The District Court for the Northern District of Illinois invalidated a husband’s quitclaim deed that purportedly transferred ownership of the marital residence to his spouse. The husband, Jack L. Stone, had unpaid federal tax liabilities, and the government was seeking enforcement of tax liens against him. The court held that the wife, Linda K. Stone, held the husband’s interest in the property as his nominee. Accordingly, the tax liens attached to the husband’s interest in the property.

Facts: In 2011, the government filed two notices of federal tax lien for unpaid federal tax liabilities against a residential property, listing Linda Stone, nominee of Jack Stone, as the taxpayer. Linda Stone sued in district court seeking to quiet title and establish sole claim to the property, thereby invalidating the tax liens. The government filed a counterclaim seeking to enforce the tax liens pursuant to Sec. 7403.

The Stones married in 1975, purchased a principal residence as joint tenants in 1977, and had resided there ever since. In 1992, Jack Stone executed a quitclaim deed conveying his interest in the property to Linda Stone in exchange for $10 “and other good and valuable consideration.” Jack Stone testified that one reason for the quitclaim deed was to satisfy debts he owed his wife. The court, however, found little credible evidence of such debts at the time. Although both the Stones testified that the quitclaim deed was not made to shield the property from Jack Stone’s creditors, the court concluded otherwise. Also significant to the court was Jack Stone’s behavior after the quitclaim deed was filed. He continued to live in the residence with his wife, to whom he did not pay rent; he paid the mortgage, property tax, and insurance on the property; and he exercised control and domain over it and held himself out as its owner.

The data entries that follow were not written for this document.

# Learned estimates of DFT results for real and hypothetical materials

Calculations on amorphous Bi<sub>2</sub>O<sub>3</sub>–TeO<sub>2</sub> (50.4 mol% Bi<sub>2</sub>O<sub>3</sub>, 49.6 mol% TeO<sub>2</sub>) with ML-r2SCAN+rVV10 (remark: a learned potential made the glass) yield a Young's modulus of elasticity of 41.2 GPa.

Calculations on amorphous Ta<sub>2</sub>O<sub>5</sub>–TiO<sub>2</sub>–Nb<sub>2</sub>O<sub>5</sub>–La<sub>2</sub>O<sub>3</sub> (37.5 mol% Ta<sub>2</sub>O<sub>5</sub>, 43.8 mol% TiO<sub>2</sub>, 10.2 mol% Nb<sub>2</sub>O<sub>5</sub>, 8.6 mol% La<sub>2</sub>O<sub>3</sub>) with ML-r2SCAN+rVV10 (remark: a learned potential made the glass) yield a Young's modulus of elasticity of 92 GPa.

Calculations on amorphous W<sub>0.7</sub>B<sub>0.2</sub>Al<sub>0.1</sub>O<sub>1.76</sub>N<sub>0.53</sub> with ML-r2SCAN+rVV10 (remark: a learned potential made the glass) yield a Young's modulus of elasticity of 68 GPa.

With ML-r2SCAN+rVV10, we obtain for amorphous WO<sub>3</sub>–SrO (58 mol% WO<sub>3</sub>, 42 mol% SrO) (remark: a learned potential made the glass) a Young's modulus of elasticity of 40.2 GPa.

Calculations on amorphous La<sub>2</sub>O<sub>3</sub>–TiO<sub>2</sub>–WO<sub>3</sub> (28.2 mol% La<sub>2</sub>O<sub>3</sub>, 47.4 mol% TiO<sub>2</sub>, 24.4 mol% WO<sub>3</sub>) with ML-r2SCAN+rVV10 (remark: a learned potential made the glass) yield a Young's modulus of elasticity of 80 GPa.

Calculations on amorphous GeO<sub>2</sub>-SiO<sub>2</sub> (molar ratio 73:27) with ML-r2SCAN+rVV10 (remark: a learned potential made the glass) yield a Young's modulus of elasticity of 48.7 GPa.

With ML-r2SCAN+rVV10, we obtain for amorphous Zr<sub>0.57</sub>Hf<sub>0.43</sub>O<sub>0.94</sub>N<sub>0.71</sub> (remark: a learned potential made the glass) a Young's modulus of elasticity of 156 GPa.

Calculations on amorphous Si33Al61P6 at 2.741 g/cm³ with ML-r2SCAN+rVV10 (remark: a learned potential made the glass) yield a Young's modulus of elasticity of 128 GPa.

With ML-r2SCAN+rVV10, we obtain for amorphous In<sub>2</sub>O<sub>3</sub>–WO<sub>3</sub>–SiO<sub>2</sub> (25.8 mol% In<sub>2</sub>O<sub>3</sub>, 49.1 mol% WO<sub>3</sub>, 25.2 mol% SiO<sub>2</sub>) (remark: a learned potential made the glass) a Young's modulus of elasticity of 59 GPa.

Calculations on amorphous Se<sub>57</sub>Ga<sub>30</sub>Ge<sub>9</sub>Te<sub>4</sub> with ML-r2SCAN+rVV10 (remark: a learned potential made the glass) yield a Young's modulus of elasticity of 30.9 GPa.

With ML-r2SCAN+rVV10, we obtain for amorphous ZrO<sub>2</sub>-TiO<sub>2</sub> (molar ratio 74:26) (remark: a learned potential made the glass) a Young's modulus of elasticity of 137 GPa.

Calculations on amorphous Al<sub>0.8</sub>B<sub>0.2</sub>O<sub>0.9</sub>N<sub>0.4</sub> with ML-r2SCAN+rVV10 (remark: a learned potential made the glass) yield a Young's modulus of elasticity of 167 GPa.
# ML estimates for materials that may not exist (not first-principles results)

[ML-r²SCAN] Gd3Sc9O2 (No. 164), neutral Sc vacancy defect (Vac(Sc)), Sc-rich: ΔEf = 1.59 eV
[ML-r²SCAN] Zn5S4 (No. 12), neutral S vacancy defect (Vac(S)), S-rich: ΔEf = 2.97 eV
[ML-r²SCAN+rVV10] Bi4Au4Ca (No. 87), neutral Ca vacancy defect (Vac(Ca)), Ca-rich: ΔEf = 2.97 eV
[ML-r²SCAN] Sc3Ir3Al7Si5 (P63/mmc), neutral Ir vacancy, Ir-rich: ΔEf = 4.09 eV
[ML-r²SCAN] B2Pd2O7 (No. 227), neutral O vacancy defect (Vac(O)), O-rich: ΔEf = 1.78 eV
[ML-r²SCAN] Ti7O8 (No. 2), neutral O vacancy defect (Vac(O)), O-rich: ΔEf = 5.61 eV
[ML-r²SCAN] ZnBaSe2 (No. 152), neutral Se vacancy defect (Vac(Se)), Se-rich: ΔEf = 3.36 eV
[ML-r²SCAN] Ti2ZrO4 (No. 63), neutral O vacancy defect (Vac(O)), O-rich: ΔEf = 5.96 eV
[ML-r²SCAN] IrMgSb (No. 62), neutral Mg vacancy defect (Vac(Mg)), Mg-rich: ΔEf = 1.53 eV
[ML-r²SCAN+rVV10] TiCrGaO6 (No. 102), neutral O vacancy defect (Vac(O)), O-rich: ΔEf = 1.09 eV
[ML-r²SCAN] NiMnZr4 (No. 1), neutral Zr vacancy defect (Vac(Zr)), Zr-rich: ΔEf = 2.42 eV
[ML-r²SCAN] Mg8Ni4B (Fd-3m), neutral Mg vacancy, Mg-rich: ΔEf = 1.39 eV
[ML-r²SCAN+rVV10] BiSbSe2S (No. 12), neutral S vacancy defect (Vac(S)), S-rich: ΔEf = 1.81 eV
[ML-r²SCAN+rVV10] ThMgRb2Se4 (No. 10), neutral Se vacancy defect (Vac(Se)), Se-rich: ΔEf = 4.53 eV
[ML-r²SCAN+rVV10] Co4MnMg9Te12Se2 (No. 215), neutral Mg vacancy defect (Vac(Mg)), Mg-rich: ΔEf = 3.18 eV
[ML-r²SCAN+rVV10] Ca3PN (Pnma), neutral N vacancy, N-rich: ΔEf = 3.82 eV
[ML-r²SCAN] DyHf4N6 (C2/m), neutral N vacancy, N-rich: ΔEf = 4.18 eV
[ML-r²SCAN] BaC4N6 (No. 1), neutral N vacancy defect (Vac(N)), N-rich: ΔEf = 1.55 eV
[ML-r²SCANh] CuAlO2 (R-3m), neutral O vacancy, O-rich: ΔEf = 6.13 eV
[ML-r²SCAN] Zn4InSc2 (No. 63), neutral Zn vacancy defect (Vac(Zn)), Zn-rich: ΔEf = 1.06 eV
[ML-HSE06] Ag2BaSiO4 (Pc), neutral O vacancy, O-rich: ΔEf = 3.61 eV
[ML-r²SCAN+rVV10] Zr2Ra3S7 (No. 139), neutral Ra vacancy defect (Vac(Ra)), Ra-rich: ΔEf = 6.72 eV
[ML-r²SCAN+U] CoGdO3 (No. 167), neutral Gd vacancy defect (Vac(Gd)), Gd-rich: ΔEf = 12.22 eV
[ML-r²SCAN] In2BaAg (No. 12), neutral In vacancy defect (Vac(In)), In-rich: ΔEf = 1.09 eV
[ML-r²SCAN] Sr3(PO4)2 (C2/c), neutral P vacancy, P-rich: ΔEf = 12.68 eV
[ML-r²SCAN] V25Pd27Sn26 (R3), neutral V vacancy, V-rich: ΔEf = 0.74 eV
[ML-r²SCAN] TiAl2MgN4 (No. 164), neutral N vacancy defect (Vac(N)), N-rich: ΔEf = 2.91 eV
[ML-r²SCAN] Zr2PbO6 (No. 12), neutral Pb vacancy defect (Vac(Pb)), Pb-rich: ΔEf = 7.31 eV
[ML-r²SCAN+rVV10] Na4AgBr6 (Cc), neutral Ag vacancy, Ag-rich: ΔEf = 1.70 eV
[ML-r²SCAN] Ti8Zr7N6 (R-3m), neutral N vacancy, N-rich: ΔEf = 4.30 eV
[ML-r²SCAN+rVV10] ScCuO2 (No. 122), neutral Sc vacancy defect (Vac(Sc)), Sc-rich: ΔEf = 7.38 eV
[ML-r²SCAN] SnTaP (No. 62), neutral P vacancy defect (Vac(P)), P-rich: ΔEf = 2.12 eV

Estimates from a network trained on simulations

## film of Ga₂Se₃(010) (Cc) on Ag₂O₃(110) (Fdd2)
ML-r2SCAN+rVV10 with HSE06 band edges results
Ev(Ga₂Se₃) - Ev(Ag₂O₃): 0.97 eV

## Pnma MoO3(100) on Fd-3m ZnAl2S4(111)
ML-r2SCAN+rVV10 with HSE06 band edges results
Ev(MoO₃) - Ev(ZnAl₂S₄): -2.51 eV

## film of Cu₂ZnSnS₄(001) (I-4) on LaAlO₃(01-12) (R-3c)
ML-r2SCAN+rVV10 with HSE06 band edges results
Ev(Cu₂ZnSnS₄) - Ev(LaAlO₃): 1.81 eV

## film of ScNiSb(100) (F-43m) on Mg₃Sb₂(0001) (P-3m1), coincidence cell 3
ML-r2SCAN+rVV10 with HSE06 band edges results
Ev(ScNiSb) - Ev(Mg₃Sb₂): 0.58 eV

## film of ZrO₂(110) (Fm-3m) on Hf₂N₂S(01-11) (P-3m1)
ML-r2SCAN+rVV10 with HSE06 band edges results
Ev(ZrO₂) - Ev(Hf₂N₂S): -2.61 eV

## film of GaP(110) (F-43m) on Ba₂ZnN₂(001) (I4/mmm), coincidence cell 3
ML-r2SCAN+rVV10 with HSE06 band edges results
Ev(GaP) - Ev(Ba₂ZnN₂): -1.30 eV

## film of ZrSiO₄(110) (I4₁/amd) on InS(010) (Pnnm)
ML-r2SCAN+rVV10 with HSE06 band edges results
Ev(ZrSiO₄) - Ev(InS): -3.02 eV

## film of HfSiO₄(110) (I4₁/amd) on BaPbO₃(121) (Imma)
ML-r2SCAN+rVV10 with HSE06 band edges results
Ev(HfSiO₄) - Ev(BaPbO₃): -0.94 eV

## film of GaP(111)B (F-43m) on Mg₂Si(110) (Fm-3m)
ML-r2SCAN+rVV10 with HSE06 band edges results
Ev(GaP) - Ev(Mg₂Si): -0.45 eV

## film of HfSe₂(0001) (P-3m1) on CdF₂(111) (Fm-3m)
ML-r2SCAN+rVV10 with HSE06 band edges results
Ev(HfSe₂) - Ev(CdF₂): 3.34 eV

## film of CuCrO₂(1-102) (R-3m) on GaN(10-10) (P6₃mc)
ML-r2SCAN+rVV10 with HSE06 band edges results
Ev(CuCrO₂) - Ev(GaN): 0.62 eV

## film of BaCu₂S₂(100) (Pnma) on Gd₂O₃(110) (Ia-3)
ML-r2SCAN+rVV10 with HSE06 band edges results
remark: 4f levels left out
Ev(BaCu₂S₂) - Ev(Gd₂O₃): 2.52 eV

At the ML-r2SCAN+rVV10 level, bilayer InS (remark: this method failed a lab check) shows a work of separation W_sep of 0.244 J m⁻².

Output of a DFT surrogate for known or invented materials:

[ML-r²SCAN+U shifted to the HSE06 gap] BaO₂Zn (space group Cmcm, #63): refractive index n_c at 589 nm = 2.0
[ML-r²SCAN+U shifted to the HSE06 gap] Ba₇MnO₁₈Tl₆ (space group R-3, #148): refractive index n_c at 589 nm = 2.4
[ML-r²SCAN+rVV10 shifted to the HSE06 gap] AgCl₆InMg (space group P-31c, #163): refractive index n_c at 589 nm = 1.8
[ML-r²SCAN shifted to the HSE06 gap] CaCdAg4O4 (space group Pbcn): refractive index n_c at 589 nm = 2.6
[ML-r²SCAN+rVV10 shifted to the HSE06 gap] Mg2HgSe3 (space group P-4m2): refractive index n_c at 589 nm = 2.6
[ML-r²SCAN shifted to the HSE06 gap] O₃Sr₂Zn (space group C2/c, #15): refractive index n_c at 589 nm = 1.9
[ML-r²SCAN+rVV10 shifted to the HSE06 gap] ScTeBr (space group Pnma): refractive index n_c at 589 nm = 2.9
[ML-r²SCAN+rVV10 shifted to the HSE06 gap] FrK3Mn4O8F16 (space group P-421m): refractive index n_c at 589 nm = 1.7
[ML-r²SCAN+U shifted to the HSE06 gap] CuO₈PaW₂ (space group I-4m2, #119): refractive index n_c at 589 nm = 3.0
[ML-r²SCAN+U shifted to the HSE06 gap] Co₂O₄Ti (space group Imma, #74): refractive index n_c at 589 nm = 2.3
[ML-r²SCAN+rVV10 shifted to the HSE06 gap] Br₂FNbO (space group P-3, #147): refractive index n_c at 589 nm = 2.3
[ML-r²SCAN shifted to the HSE06 gap] AsIn₃Se₃ (space group Pmn2₁, #31): refractive index n_c at 589 nm = 3.1
[ML-r²SCAN+rVV10 shifted to the HSE06 gap] C₁₂H₆Bi₂O₄Sr (space group Pmn2₁, #31): refractive index n_c at 589 nm = 2.2
[ML-r²SCAN+U shifted to the HSE06 gap] F₁₁Hf₂KMo (space group C2/m, #12): refractive index n_c at 589 nm = 1.5
[ML-r²SCAN+rVV10 shifted to the HSE06 gap] ThSnBr6 (space group R-3): refractive index n_c at 589 nm = 2.2
[ML-r²SCAN+rVV10 shifted to the HSE06 gap] AgEuPS4 (space group P-3): refractive index n_c at 589 nm = 2.4
[ML-r²SCAN shifted to the HSE06 gap] Al₃O₂₀P₆Rb (space group C222₁, #20): refractive index n_c at 589 nm = 1.5
[ML-r²SCAN+U shifted to the HSE06 gap] Fe₃GaO₆ (space group Cmmm, #65): refractive index n_c at 589 nm = 2.4
[ML-r²SCAN+rVV10 shifted to the HSE06 gap] C₃H₂O₄ (space group P4₁2₁2, #92): refractive index n_c at 589 nm = 1.6
[ML-r²SCAN shifted to the HSE06 gap] BaBr₃CsF₆ (space group R-3, #148): refractive index n_c at 589 nm = 1.8
[ML-r²SCAN+U shifted to the HSE06 gap] FeO₄Sb (space group Cmmm, #65): refractive index n_c at 589 nm = 2.2
[ML-r²SCAN+rVV10 shifted to the HSE06 gap] Ge₄STe₃ (space group P4mm, #99): refractive index n_c at 589 nm = 5.0
[ML-r²SCAN shifted to the HSE06 gap] LaOSbZn (space group P2₁, #4): refractive index n_c at 589 nm = 3.6
[ML-r²SCAN shifted to the HSE06 gap] Br₃NaO₈ (space group P-4, #81): refractive index n_c at 589 nm = 1.8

compound	method	remark	dens. [g/cm3]
melt-quenched amorphous SiNbPO<sub>x</sub> (Si:Nb:P = 48:34:18)	ML-r2SCAN+rVV10	a learned potential made the glass	3.0
melt-quenched amorphous Ge–Sb–Te–Se (37 at.% Ge, 16 at.% Sb, 24 at.% Te and 23 at.% Se)	ML-r2SCAN+rVV10	a learned potential made the glass	5.3
a-Y–Cu–Co–Hf (50 at.% Y, 28 at.% Cu, 14 at.% Co and 8 at.% Hf)	ML-r²SCAN	a learned potential made the glass	6.3
amorphous Ga68Zn32 oxide	ML-r2SCAN+rVV10	a learned potential made the glass	5.3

{"compound": "HgCdS (Hg content 6.25%)/Hg0.4375Zn0.5625S0.4375Se0.4375Te0.125 interface grown on GaSb(001)", "method": "ML-HSE06+SOC", "remark": "this method failed a lab check", "conduction band offset ΔE_c (positive if lower in Hg0.0625Cd0.9375S) [eV]": -0.26}
{"compound": "Cu3In2GaSe6", "space_group": "C2", "system": "Ga on In's site, in the growth that favours it most", "method": "ML-r²SCAN with HSE06 band edges", "remark": "further charges may be stable", "formation energy with the Fermi level at midgap [eV]": 0.00}
{"compound": "MnMgF5", "space_group": "P-1", "method": "ML-r²SCAN+U and HSE06", "static dielectric constant": 5.78}
{"compound": "FeRb2F5", "space_group": "Pnma", "method": "ML-r²SCAN+U and HSE06", "static dielectric constant": 7.1}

Issues: The court had to decide whether Linda Stone held her interest in the couple’s marital residence as a nominee for her husband, Jack Stone, or if he had validly transferred his interest in the property to her by the quitclaim deed in 1992. If Jack Stone had transferred his interest to her, the IRS’s liens on the property would not be valid.

The Supreme Court has interpreted Sec. 6321 to extend tax liens to all property of a taxpayer, including that held by a third-party nominee (G.M. Leasing Corp., 429 U.S. 338 (1977)). Whether a titleholder is indeed a nominee depends on the facts and circumstances. The district court applied a five-part standard that examines whether:

  1. A close personal relationship exists between the nominee and transferor;
  2. Adequate consideration was paid;
  3. The property was transferred in anticipation of collection activity;
  4. The conveyance was recorded; and
  5. The transferor continues to exercise control over the property.

Holding: The court entered judgment in favor of the government and against Linda Stone, finding that four of the five factors weighed strongly in favor of the government. The only factor favoring Linda Stone’s argument, that the quitclaim deed was recorded, was considered the least meaningful factor. The court therefore concluded that Linda Stone held her husband’s interest in the property as his nominee, making the tax liens on the property valid.

- Linda K. Stone , No. 1:11-cv-07894 (N.D. Ill. 3/31/14)

By Mark A. McCoon, CPA, Ph.D., assistant professor, University of Wisconsin–Superior.